WHAT IS REQUIRED:
According to the email below about thousands of tables versus one table, on which mailing list was it posted, as given in its "Lists" line?

SOURCE EXTRACT:
——
Re: Thousands of tables versus on table?

From: david(at)lang(dot)hm
To: Scott Marlowe <smarlowe(at)g2switchworks(dot)com>
Cc: Tom Lane <tgl(at)sss(dot)pgh(dot)pa(dot)us>, Gregory Stark <stark(at)enterprisedb(dot)com>, Thomas Andrews <tandrews(at)soliantconsulting(dot)com>, Mark Lewis <mark(dot)lewis(at)mir3(dot)com>, pgsql-performance(at)postgresql(dot)org
Subject: Re: Thousands of tables versus on table?
Date: 2007-06-07 05:22:26
Message-ID: Pine.LNX.4.64.0706062218560.6675@asgard.lang.hm
Views: Raw Message | Whole Thread | Download mbox | Resend email
Thread:
Lists: pgsql-performance

On Wed, 6 Jun 2007, Scott Marlowe wrote:

>> > pretty doggone cheap relative to the table searches, which means it
>> > almost certainly will lose badly if you carry the subdivision out to
>> > the extent that the individual tables become small. (This last could
>> ^^^^^^^^^^^^^^^^^^^^^^^^^^^^^^
>> what is considered 'small'? a few thousand records, a few million records?
——
SUPPLIED INFORMATION:

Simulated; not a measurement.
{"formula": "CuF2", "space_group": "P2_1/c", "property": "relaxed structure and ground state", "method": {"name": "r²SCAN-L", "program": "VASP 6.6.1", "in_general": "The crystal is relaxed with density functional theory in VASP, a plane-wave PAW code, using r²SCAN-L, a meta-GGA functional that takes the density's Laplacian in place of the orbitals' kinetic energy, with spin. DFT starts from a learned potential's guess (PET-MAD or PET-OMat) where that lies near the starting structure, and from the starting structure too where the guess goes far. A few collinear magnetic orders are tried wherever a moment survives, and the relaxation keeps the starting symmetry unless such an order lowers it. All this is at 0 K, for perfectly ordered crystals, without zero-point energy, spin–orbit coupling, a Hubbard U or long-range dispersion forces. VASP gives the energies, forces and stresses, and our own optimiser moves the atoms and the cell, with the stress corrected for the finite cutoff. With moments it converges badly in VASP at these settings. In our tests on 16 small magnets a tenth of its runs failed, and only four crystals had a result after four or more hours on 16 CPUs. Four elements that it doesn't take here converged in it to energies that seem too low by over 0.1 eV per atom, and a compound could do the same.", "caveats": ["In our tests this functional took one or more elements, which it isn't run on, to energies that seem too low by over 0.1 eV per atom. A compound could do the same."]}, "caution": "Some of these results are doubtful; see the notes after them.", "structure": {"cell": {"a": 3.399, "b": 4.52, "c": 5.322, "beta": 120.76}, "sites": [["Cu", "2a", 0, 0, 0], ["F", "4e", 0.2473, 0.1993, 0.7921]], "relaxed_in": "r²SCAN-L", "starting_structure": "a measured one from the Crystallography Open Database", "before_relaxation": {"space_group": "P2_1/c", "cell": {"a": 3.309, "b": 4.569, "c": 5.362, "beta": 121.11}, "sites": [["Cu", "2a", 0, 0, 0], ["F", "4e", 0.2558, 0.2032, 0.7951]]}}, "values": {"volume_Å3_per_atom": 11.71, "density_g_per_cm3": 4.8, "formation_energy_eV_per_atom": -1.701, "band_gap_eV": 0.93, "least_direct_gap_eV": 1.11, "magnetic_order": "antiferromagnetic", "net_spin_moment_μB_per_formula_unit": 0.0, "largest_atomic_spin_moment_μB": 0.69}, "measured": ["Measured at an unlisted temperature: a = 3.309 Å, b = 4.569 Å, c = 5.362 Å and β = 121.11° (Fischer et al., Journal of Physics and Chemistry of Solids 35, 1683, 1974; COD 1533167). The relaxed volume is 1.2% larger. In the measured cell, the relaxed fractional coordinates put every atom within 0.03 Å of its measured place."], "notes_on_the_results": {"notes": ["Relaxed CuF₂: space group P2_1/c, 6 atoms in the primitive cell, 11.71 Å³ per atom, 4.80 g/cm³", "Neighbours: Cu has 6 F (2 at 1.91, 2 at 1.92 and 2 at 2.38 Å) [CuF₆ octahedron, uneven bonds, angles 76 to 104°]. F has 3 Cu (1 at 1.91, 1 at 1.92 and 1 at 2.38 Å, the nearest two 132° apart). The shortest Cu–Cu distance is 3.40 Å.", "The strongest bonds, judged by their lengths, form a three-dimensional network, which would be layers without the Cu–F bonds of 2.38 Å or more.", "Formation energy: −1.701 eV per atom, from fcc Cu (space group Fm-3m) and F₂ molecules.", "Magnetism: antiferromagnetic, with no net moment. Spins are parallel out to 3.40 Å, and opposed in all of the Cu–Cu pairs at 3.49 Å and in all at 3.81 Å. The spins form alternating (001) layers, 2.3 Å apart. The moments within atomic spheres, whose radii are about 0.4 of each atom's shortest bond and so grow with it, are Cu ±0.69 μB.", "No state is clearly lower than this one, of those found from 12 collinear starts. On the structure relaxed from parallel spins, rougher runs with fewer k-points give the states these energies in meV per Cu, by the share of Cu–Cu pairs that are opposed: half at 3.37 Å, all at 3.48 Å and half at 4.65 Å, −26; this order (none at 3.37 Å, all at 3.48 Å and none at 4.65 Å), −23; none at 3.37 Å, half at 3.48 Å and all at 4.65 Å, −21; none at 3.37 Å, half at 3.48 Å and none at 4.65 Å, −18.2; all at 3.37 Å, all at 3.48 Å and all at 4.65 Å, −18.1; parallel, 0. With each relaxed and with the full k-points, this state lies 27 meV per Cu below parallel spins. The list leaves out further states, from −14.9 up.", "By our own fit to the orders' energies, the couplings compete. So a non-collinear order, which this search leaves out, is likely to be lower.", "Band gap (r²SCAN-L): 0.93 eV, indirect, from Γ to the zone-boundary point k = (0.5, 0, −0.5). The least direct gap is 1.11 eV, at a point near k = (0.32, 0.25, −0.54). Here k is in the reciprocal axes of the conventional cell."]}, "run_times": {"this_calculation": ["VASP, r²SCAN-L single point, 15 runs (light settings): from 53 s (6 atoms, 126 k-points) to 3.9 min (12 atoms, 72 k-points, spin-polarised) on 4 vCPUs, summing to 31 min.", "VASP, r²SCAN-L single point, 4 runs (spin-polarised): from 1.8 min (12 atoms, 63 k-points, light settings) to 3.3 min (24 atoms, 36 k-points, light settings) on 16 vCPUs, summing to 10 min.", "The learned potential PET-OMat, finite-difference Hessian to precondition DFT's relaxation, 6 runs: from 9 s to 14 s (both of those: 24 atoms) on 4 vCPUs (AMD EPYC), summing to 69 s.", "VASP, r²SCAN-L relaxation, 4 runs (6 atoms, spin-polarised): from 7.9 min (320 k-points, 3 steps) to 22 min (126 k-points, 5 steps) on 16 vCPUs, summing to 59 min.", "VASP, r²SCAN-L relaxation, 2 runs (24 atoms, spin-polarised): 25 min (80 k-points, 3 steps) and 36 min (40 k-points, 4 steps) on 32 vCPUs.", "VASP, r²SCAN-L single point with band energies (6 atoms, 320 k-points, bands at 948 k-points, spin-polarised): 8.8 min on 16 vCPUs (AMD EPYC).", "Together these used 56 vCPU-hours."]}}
——
ANSWER SPACE:
pgsql-performance